• To do: Whenever a line of the records below contains the word "remark", copy that line.

• Data to examine:
· · · · ·

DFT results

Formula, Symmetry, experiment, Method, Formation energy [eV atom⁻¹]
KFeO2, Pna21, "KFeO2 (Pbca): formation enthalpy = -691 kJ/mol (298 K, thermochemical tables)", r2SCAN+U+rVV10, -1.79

· · · · ·

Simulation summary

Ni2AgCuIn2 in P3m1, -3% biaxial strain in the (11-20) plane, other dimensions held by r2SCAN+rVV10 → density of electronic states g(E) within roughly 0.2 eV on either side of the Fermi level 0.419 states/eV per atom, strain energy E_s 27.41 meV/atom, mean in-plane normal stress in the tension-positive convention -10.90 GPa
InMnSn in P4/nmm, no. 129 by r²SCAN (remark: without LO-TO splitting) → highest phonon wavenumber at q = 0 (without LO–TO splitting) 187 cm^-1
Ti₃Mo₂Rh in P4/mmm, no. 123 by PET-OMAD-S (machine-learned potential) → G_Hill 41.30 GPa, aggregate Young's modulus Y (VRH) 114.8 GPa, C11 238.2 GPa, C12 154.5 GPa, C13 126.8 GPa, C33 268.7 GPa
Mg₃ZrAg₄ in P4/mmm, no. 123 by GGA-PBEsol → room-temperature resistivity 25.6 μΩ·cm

· · · · ·

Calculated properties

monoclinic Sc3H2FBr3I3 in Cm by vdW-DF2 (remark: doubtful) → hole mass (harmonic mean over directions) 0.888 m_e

· · · · ·

• Result of the exercise:
InMnSn in P4/nmm, no. 129 by r²SCAN (remark: without LO-TO splitting) → highest phonon wavenumber at q = 0 (without LO–TO splitting) 187 cm^-1
monoclinic Sc3H2FBr3I3 in Cm by vdW-DF2 (remark: doubtful) → hole mass (harmonic mean over directions) 0.888 m_e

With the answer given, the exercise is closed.